It's been named the 'De-Star', partly in homage to the film's space station. It stands for Directed Energy System for Targeting of Asteroids and exploRation.

The De-Star would be an unmanned satellite used to protect the Earth from potentially catastrophic collisions with asteroids. It would detect approaching space rocks that might pose a threat and target them with a high-energy laser beam.

The laser would heat one part of the rock, causing it to emit gas and alter the asteroid's direction – hopefully moving it away from the Earth.

It is an idea that has "been around for years", the Daily Telegraph says, but the exciting development is that the team from California believe that it could actually be built now – and would work.

The technology has been tested on Earth, with beams fired at pieces of basalt, which has a similar composition to some asteroids.
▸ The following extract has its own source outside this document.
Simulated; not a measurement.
{"formula": "La8CuAu2", "space_group": "C2/m", "property": "orbital make-up of the electronic states", "method": {"name": "r²SCAN, with Löwdin's projections of the states", "program": "our DFT code", "known_error": "In our tests on 61 crystals, our DFT code and VASP agreed within 0.05 eV on a centre and 1 point on a share nine times in ten, but another choice of orbitals often changes a share by 10 to 60% of itself, and typically moves a centre by 0.1 eV, or by 0.3 for an early metal's d and 0.7 for a metal's p."}, "notes": ["Our DFT code projects the states on free atoms' orbitals, made orthogonal by Löwdin's method, and our own script averages over energy, so counts and shares are approximate.", "A shell's centre is the mean energy of the middle 80% of its filled states, over all its element's atoms, and its marks are the means around their 10% and 90% points. Its count includes its share of the bonds, so a formally empty shell has one too.", "Energies are from the Fermi level, and states are counted down to −12 eV, or −17 for La 5d. A shell may have gaps between its marks, so its centre is a mean and needn't be a level. Weight in a distant band can pull a mark far out, and the centre too.", "Densities of states are of both spins, and are converged to about 5%, except beside narrow peaks and in dips. Those at the Fermi level are averaged over about 0.1 eV, so beside a steep edge they take in its tail.", "The rest of the states lies in shells that aren't named, such as most elements' outer s, or in no orbital, as between the atoms. Most metals' empty p shells aren't projected on, so their neighbours' counts and shares take in part of that weight.", "The d shell of La is wide enough to take in part of the neighbours' states, so its weight in the filled states and at the Fermi level can be too high.", "The f shell of La is empty in the free atom, so its count is mixed in from other states, and its weight in the filled states and at the Fermi level depends much on the projection.", "These states are calculated without spin–orbit coupling, which would split Au 5d."], "structure": {"cell": {"a": 19.172, "b": 5.242, "c": 7.075, "beta": 108.98}, "sites": [["La", "4i", 0.0867, 0, 0.4656], ["La", "4i", 0.1691, 0, 0.0064], ["La", "4i", 0.2994, 0, 0.6595], ["La", "4i", 0.4796, 0, 0.211], ["Cu", "2a", 0, 0, 0], ["Au", "4i", 0.3289, 0, 0.2593]], "relaxed_in": "r²SCAN", "starting_structure": "a calculated one from the Alexandria database"}, "values": {"filled_shells": {"La 5d": {"electrons_per_atom": 2.3, "centre_eV": -1.28, "lower_mark_eV": -4.2, "upper_mark_eV": -0.3}, "La 4f": {"electrons_per_atom": 0.1, "centre_eV": -1.09, "lower_mark_eV": -4.5, "upper_mark_eV": -0.1}, "Cu 3d": {"electrons_per_atom": 9.7, "centre_eV": -3.06, "lower_mark_eV": -3.2, "upper_mark_eV": -2.9}, "Au 5d": {"electrons_per_atom": 9.4, "centre_eV": -4.98, "lower_mark_eV": -5.1, "upper_mark_eV": -4.9}}, "states_at_the_fermi_level_per_eV_per_atom": 0.9, "mean_states_per_eV_per_atom_in_ranges_from_the_fermi_level": {"−1.5 to 0 eV": 1.03, "−0.3 to 0 eV": 0.92, "0 to 0.3 eV": 1.06, "0 to 1.5 eV": 1.48}, "shares_at_the_fermi_level_percent": {"La 5d": 72, "La 4f": 10, "Au 5d": 1, "Cu 3d": 1, "the rest": 17}, "states_at_the_fermi_level_per_eV_per_atom_of_its_element": {"La 5d": 0.88, "La 4f": 0.12, "Cu 3d": 0.1, "Au 5d": 0.062}}, "ground_state": {"method": "r²SCAN", "program": "our DFT code", "energy_above_hull_meV_per_atom": 15, "magnetic_order": "none"}, "notes_on_the_results": {"notes": ["Within 1.5 eV of the Fermi level the density of states, per eV and atom and averaged over about 0.1 eV, is highest (2.44) at the upper end of that range. Within 1.5 eV of the Fermi level it is lowest (0.84) at −1.40 eV."]}, "run_times": {"this_property": ["Our DFT code, r²SCAN single point with density of states (11 atoms, 294 k-points, 1,690-point k-mesh for the density of states): 2.3 min on 16 vCPUs (AMD EPYC)."]}}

They found that the basalt started to lose mass when it glowed white hot through a process known as sublimation, or vaporisation, which turns a solid or liquid into a gas.

The gas causes a "plume cloud", one of the team told the Telegraph, "which generates an opposite and equal reaction, or thrust".

Using the technique, the team managed to slow and reverse the rotation of a piece of spinning basalt.

However, there is a catch – deploying the De-Star successfully would need plenty of warning. It would take 30 years for a 10kW laser to deflect an asteroid measuring 328ft wide.

As well as not having Darth Vader on board, the De-Star differs from the Death Star in scale – it would be much, much smaller. The team are working on an even smaller version that would fly alongside asteroids as a last line of defence.